Author Desney King spent a couple of years living in a rented farmhouse in Central Macdonald back just over a decade ago. She calls it her ‘happy place’ and it had such an impact on her the area features heavily in her debut novel, Transit of Angels.

 

The novel is pitched as a story of love, grief and ultimate triumph over unbearable loss.

 

It revolves around lead character Angelica who is 34 when her beloved husband, Bill, is killed in a motorbike accident.

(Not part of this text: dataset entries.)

DFT results

With LDA+SOC, we obtain for an atomically thin sheet of 2H beta-gallium selenide (2 ML) an ionization energy of 5.6 eV. Measurements on GaSe (P-6m2) find an ionisation energy of 5.4 eV (ultraviolet photoemission in ultrahigh vacuum).
With GLLB-SC, we obtain for an atomically thin sheet of ordered W$_{0.5}$Mo$_{0.5}$S$_{1.5}$Se$_{0.5}$ (No. 8) (2 ML) a calculated smallest direct gap of 1.677 eV.
With DFT-PBE, we obtain for a neutral Fe vacancy in iron (No. 139) (32-atom supercell) a mean outward shift of the defect site's first shell of neighbours of -0.018 Å and a largest shift of a host atom of 0.039 Å.
With DFT-PBEsol, we obtain for the (001) surface of MnFe6 (C2/m) (14.4 Å film) (remark: doubtful) a density of states within about 0.2 eV of the Fermi level of 1.869 states/eV per atom.
With HSE06@PBE, we obtain for rutile zinc fluoride(001) surface (film 4.7 angstroms in thickness) a calculated band gap of 6.2 eV. Measurements on bulk ZnF2 (P42/mnm) find a band gap of 7.0 eV.
With DFT (LDA), we obtain for Cd5HgTe6 (P3m1) a lattice constant a of 4.548 Å and a lattice constant c of 22.25 Å.
With DFT-PBE, we obtain for a C-for-N substitution in germanium nitride (No. 220) (1 out of 16) a substitution energy of 2.1 eV.
With DFT-PBE, we obtain for ordered PdSi$_{0.5}$Ge$_{0.5}$(010) surface (No. 26) (film 12.3 angstroms in thickness) a work function of 4.3 eV.
With DFT-PBEsol, we obtain for Ge$_{2}$Sn(11$\bar{2}$0) surface (No. 164) (H-terminated 6.3 Å slab) a calculated band gap of 1.0 eV.
Calculations on a Sn-for-Sb substitution (next to 6 Te) in a sheet of GeSb$_{2}$SeTe$_{3}$ (12.5% Sn substitution) with DFT-r2SCAN (remark: doubtful) yield a work function of 4.5 eV.
Calculations on a (010) film of PbCO3 (about 8 Å thick, with S for the outermost O) with PW91 yield an ionization energy of 5.4 eV.
With PBE+D3(BJ), we obtain for a neutral S-on-Mo antisite in 2H-MoS2 (P63/mmc) (under +1% of biaxial strain in the (0001) plane, 24-atom cell) a calculated widest gap near the Fermi level of 0.205 eV and a calculated gap between filled and empty levels of 0.000 eV.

She knows Bill is dead, yet she yearns to be reunited with him.

 

In desperation, she begs him for a sign.

 

What happens next makes Angelica leave the city and move to a quaint mudbrick cottage in a remote river valley where even the impossible feels sane.

 

As Angelica delves further into mysterious realms, she finds that grief – and life – have a way of carrying her forward, whether she likes it or not.

 

The author blurb says, “King asks unanswerable questions, and shows how hope can emerge even from the depths of darkness”.

 

The book is mostly set in the fictional Lawsons Landing, which is based on Wisemans Ferry.

 

Although this is her first novel, Desney King has spent a lifetime editing books for many of Australia’s major publishers.

 

The first words were written as part of a writing workshop with renowned author and mentor, Joyce Kornblatt, which was exploring self-discovery, passions, self-sabotages, hidden darkness and hidden light – going very deeply into emotions including grief and joy. Within a month or so, Desney realised she’d begun writing a novel.

 

“I wanted to write a novel that engaged readers profoundly enough to travel with a young woman over the early years of her grief after the death of her husband, to bring these ‘uncomfortable’ yet universal human experiences into the open,” says Desney.

 

Desney King

 
 

Transit of Angels tells of the complex emotions and behaviours Angelica lives through. It asks existential questions and offers a range of possible answers.

 

Desney says her characters developed lives of their own as Transit of Angels emerged.

 

“Each of them began inhabiting my imagination, and revealed themselves gradually as I wrote. They often surprised me. For example, I am not an artist – I can’t even draw a straight line – and yet Angelica is an artist. Only one of them turned out to be already known to me.”

 

As a pantser – which means a writer who flies by the seat of their pants rather than a plotter, who works out the whole book beforehand – Desney was halfway through before she knew how the story would unfold. She even remembers the “aha!” moment when she thought “Oh! So that’s what’s going to happen!”

 

The fictional town of Lawsons Landing sits where the Macdonald River (which inspired the Lawson River) joins the mighty Hawkesbury.

 

Those who know the area will recognise the clanking cable ferry and the magnificent landscape, while those who know the village of St Albans will find its character reflected in Angelica’s fictional local village.

 

In her first 60 years, Desney King says she was many things – book editor, mother, activist, living a rich and full life – until 2012 when she had what would be the first of many strokes. Stroke number four took away her ability to sit or stand unsupported, and she now lives almost entirely on her bed, using a walking stick to move around her small northern Sydney unit. But the life Desney has rebuilt includes her emergence as a novelist.

 

She says it’s remarkable how much a stroke survivor can do with the love and support of friends and family, a customised purple wheelchair, a brilliant exercise physiologist, an overbed table and a team of fabulous support workers.

 

Factor in a lot of hard work and exercise, and Desney now pursues her passions in new and creative ways: reading, writing, editing and proofreading, crocheting, hydrotherapy and time with her adult children, and activism as a proud member of Sydney Knitting Nannas and Friends.

 

Transit of Angels is published by Pilyara Press, and is available as an e-book or paperback.